I've spent the week settling back into my old routines. I'm reading my bible again. I read before, but it was always in preparation for either the services at my house, or the meetings held in someone elses home. It was not for personal gain or to see Jesus better. It was because I had to.
And in this quietness, I'm thinking about my great big God, and wondering if in my quest for spiritual gifts and maturity, and the ability to change the world, if I shrunk Him down into something that I should be able to control and make demands of.
I want my great big God back.
This last year hurt, and I wondered if maybe I just missed the boat and it was too soon for me to be a foster parent. Maybe I just wasn't mature enough to handle the stress and emotions of it. I still want my Bell back so much it hurts.
Or maybe this is all just part of the shaking up that comes with growing up.
Or maybe the whole struggling year has just been me being stupid and stubborn.
In the aftermath of my bitter barb that I slung at God, I was instantly sorry. I regretted it. The bible tells me that my heart controls my words, and even though this word never was verbally spoken, the bible also tells me that He knows my thoughts. And in the quietness where my thoughts gathered I realized, I really love God.
I've never understood love very well. Never been sure of it, never trusted in it. People say they love you all the time, and it means virtually nothing. And I confess, I've wondered if I was capable of it. You have emotions, and sometimes you think it's love but it's not - maybe it's just affection, or just that you enjoy someones company, it could be many things - are you sure it's love? I wasn't. Never have been.

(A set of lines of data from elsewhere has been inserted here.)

InGa3P4 (R3m), Te incorporated on the P sublattice (site 1 of 4), sublattice concentration 1/16; SCAN (remark: doubtful: it includes the strain energy of another functional's geometry); substitution energy E_sub 1.68 eV
TiSi (Cmmm), (010) surface, 10.3 Å film; DFT-PBE (remark: doubtful: it includes the strain energy of another functional's geometry); surface energy γ 1.12 J m⁻²
Mg3ZnO4 (R-3m), (11-20) facet, t_film = 4.5 Å; DFT-PBE; mean distance to the closest neighbouring atom 2.051 Å; slab thickness d between the centres of the outermost atoms 2.961 Å; minimum distance between any two atoms 1.990 Å
GeSb2Te4 (R-3m), neutral Te vacancy (next to 3 Ge and 3 Te), 28-atom supercell; DFT (r2SCAN); average outward displacement of the defect's nearest neighbors -0.011 Å; largest atomic shift in the host crystal 0.249 Å
Mg2Zn2SiGeO8 (Imm2); DFT-PBE; mass density 4.735 g/cm³; mean distance to the closest neighbouring atom 1.837 Å; lattice constant a 5.833 Å; cell parameter along the b axis 5.913 Å; c lattice constant 8.298 Å; mean nearest-neighbour (NN) distance of silicon for a coordination number of 4 1.687 Å
WP (P-6m2), (11-20) surface, 9.6 Å film; PW91; calculated electronic band gap 0.00 eV; vs observed: bulk WP (B31, Pnma): band gap = 0 eV (a metal, no gap)
SnSi2Ge3 (P3m1); PET-OMat-S (machine-learned potential); modulus of rigidity (Hill average) 38.62 GPa; VRH Young's modulus 95.06 GPa; elastic constant C11 113.0 GPa; elastic constant C12 31.43 GPa; elastic constant C13 27.95 GPa; elastic constant C33 129.1 GPa
In5PAs4 (Cm), neutral In vacancy (site 2 of 5), 30-atom supercell, elemental reference states; DFT (LDA) (remark: doubtful: it includes the strain energy of another functional's geometry); E_form 3.60 eV
In3AsSb2 (P3m1); revPBE (remark: doubtful); DOS near EF (about ±0.2 eV) 0.030 states/eV per atom
CdMg7S6Te2 (P3m1), Au incorporated on the Mg sublattice (site 3 of 7), 4.76% Au doping; WC; calculated width of the largest electronic gap close to EF 0.315 eV; calculated energy gap between occupied and unoccupied states 0.000 eV
TiVN2 (P4/mmm); PET-OMat-S (machine-learned potential); lowest zone-centre optic mode frequency (negative when imaginary) 158.1 cm-1
Nb2O5 (P2_1/m), ultrathin sheet, layer number N = 1; PBE+D3(BJ); conduction band minimum below the vacuum level 6.40 eV; vs observed: Nb2O5 (phase not stated): electron affinity = 4.25 eV
MnFeNi (P3m1), (11-20) facet, t_film = 4.9 Å; DFT (LDA) (remark: doubtful); work function 4.47 eV
SnGeS4 (I41/a), sheet, 1 layer; HSE06@PBE; calculated direct gap Eg,dir 2.648 eV
α-Sn (Fd-3m), (111) surface, 11.3 Å film, hydrogen-capped; DFT-PBEsol (remark: doubtful: the gap is so narrow that the bands may be crossed or inverted); calculated electronic band gap 0.06 eV; vs observed: bulk Sn (α, Fd-3m): band gap = 0.0 eV (300 K)
CdSn5O6 (Pmm2), Sb incorporated on the Sn sublattice (site 2 of 3), sublattice concentration 1/10; PET-OMat-S (machine-learned potential); substitution energy E_sub 0.49 eV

I've said I love God so many times, but what I felt after that hurtful barb... thinking about it later I just knew, I felt that way because I really did love Him. I wished He couldn't have heard that thought. I wish I'd never have thought it. And I didn't wish those things because I didn't want to hurt Gods feelings (is that even possible?) but because I loved Him.
It's hard to explain why I would have thought such a hurtful thing if I loved Him. I don't know the answer to that. I just know it's true. God has been good to me. He's comforted me, protected me, taught me, filled me with the Holy Ghost, spoke to me, healed me, and loved me. And while trust has never come easy for me, and so often my trust in Him has faltered (or even crashed and burned), I still want to trust Him with my life.
He loves me too. I'm sitting here, saved by precious grace and I know I've given Him many a reason to revoke that salvation. But He didn't. I deserve a lot worse that this patience He's shown me. But instead He's hung on for the ride and somehow held on to me. I'm saved. Not of works that I could still be proud of it, but by grace.
There is a lot to think about - but for the most part I just want to keep being quiet. I'm tired of all the doubts, the struggle and confusion. I'm ok with trying to just keep my heart and mind quiet, and asking God to show Himself to me. Not in the form of powerful works and wonders, but just in the form of who He is.
I want to get reacquainted with my big and powerful God.